EconomyEurope

‘Corruption fanning eurozone debt crisis’

A top anti-graft organization has warned that the eurozone debt crisis would further deteriorate due to climbing corruption in some European countries such as Greece and Italy.

The Berlin-based Transparency International (TI) issued the warning on Thursday after the crisis-hit EU countries were placed in a list of nations considered as the most sleaze-ridden, AFP reported.

The anti-graft watchdog added that the economic problem in the eurozone area was “partly because of public authorities’ failure to tackle bribery and tax evasion that are key drivers of the debt crisis.”

Italy and Greece rank 69th and 80th, respectively, among over 180 countries in Transparency International’s Corruption Perceptions Index for 2011.

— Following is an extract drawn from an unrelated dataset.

traps nothing, has no value. At 30 sites of ten such defects in three compositions, r²SCAN's search was repeated with up to twice the starts and other random shakes. Of their 55 forms, 51 kept their energy within 0.05 eV. The other four differed by 0.3 to 0.5 eV (20 to 35% of r²SCAN's mean gap), two each way, so a search can miss a lower form. In cells four times as large, relaxed again in r²SCAN at the lower cutoff and with no new search, 55 formation energies moved by 0.13 eV, and 39 levels by 0.12 (root mean squares; both about 9% of that gap). Those of charged added O, of two holes and of two trapped electrons moved by up to 0.5. At the same structures, 16 r²SCAN levels differed in VASP by 0.04 eV, and 47 formation energies by 0.08 (root mean squares; 3 and 6% of that gap). From each method's conduction edge, 27 two-electron levels of added O, and of N, F or Cl in an O's place, lay on average 0.60 eV higher in r²SCAN than in the RPA with G₀W₀'s edge, and 0.42 higher in HSE06 (20 and 14% of G₀W₀'s gap). DD-PBE0's and HISS's differed from the RPA's by 2 and 4% of it (root mean squares). No energy or level of this defect in an amorphous film was compared with a measurement, so those and their trends with composition are unchecked. In crystals, the enthalpies of making Zn₃N₂, GaN and InN from their metals' oxides and N₂, with O₂ given off, were compared with measured ones, at 298 K and with r²SCAN's harmonic modes. HSE06's were 8% too low (0.39 eV for each N; a root mean square), which misses our bar of 0.2 eV, DD-PBE0's 8%, r²SCAN's 6% and HISS's 3%. HSE06's changes between metals were off by 22% of the measured changes, within our bar of 50%. In crystalline ZnO and β-Ga₂O₃, the (0/−1) level's depth under the conduction edge was compared with measured optical thresholds. HSE06's was 45 and 14% too shallow (0.7 eV; a root mean square), which misses our bar of 0.3 eV, and its change between them was about 70% too large, which misses our bar of 50%. r²SCAN's was 72 and 28% too shallow, and DD-PBE0's and HISS's 27 to 30% in ZnO, but within 3% in Ga₂O₃. A threshold can overstate a level's depth, and Ga₂O₃'s was put down to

The index scores 182 countries and territories from zero (highly corrupt) to 10 (very clean), based on data from 17 surveys that study factors such as enforcement of anti-corruption laws, access to information, as well as conflicts of interest.

The eurozone dilemma “reflects poor financial management, lack of transparency and mismanagement of public funds” in the area, said TI’s research director Robin Hodess.

“There is a strong link between poor performance in terms of perceptions of corruption and broader issues around economic governance,” added Hodess.

The TI official urged Italy and Greece to do “much more” in fighting corruption because “people feel the pinch at all levels” when the graft is widespread.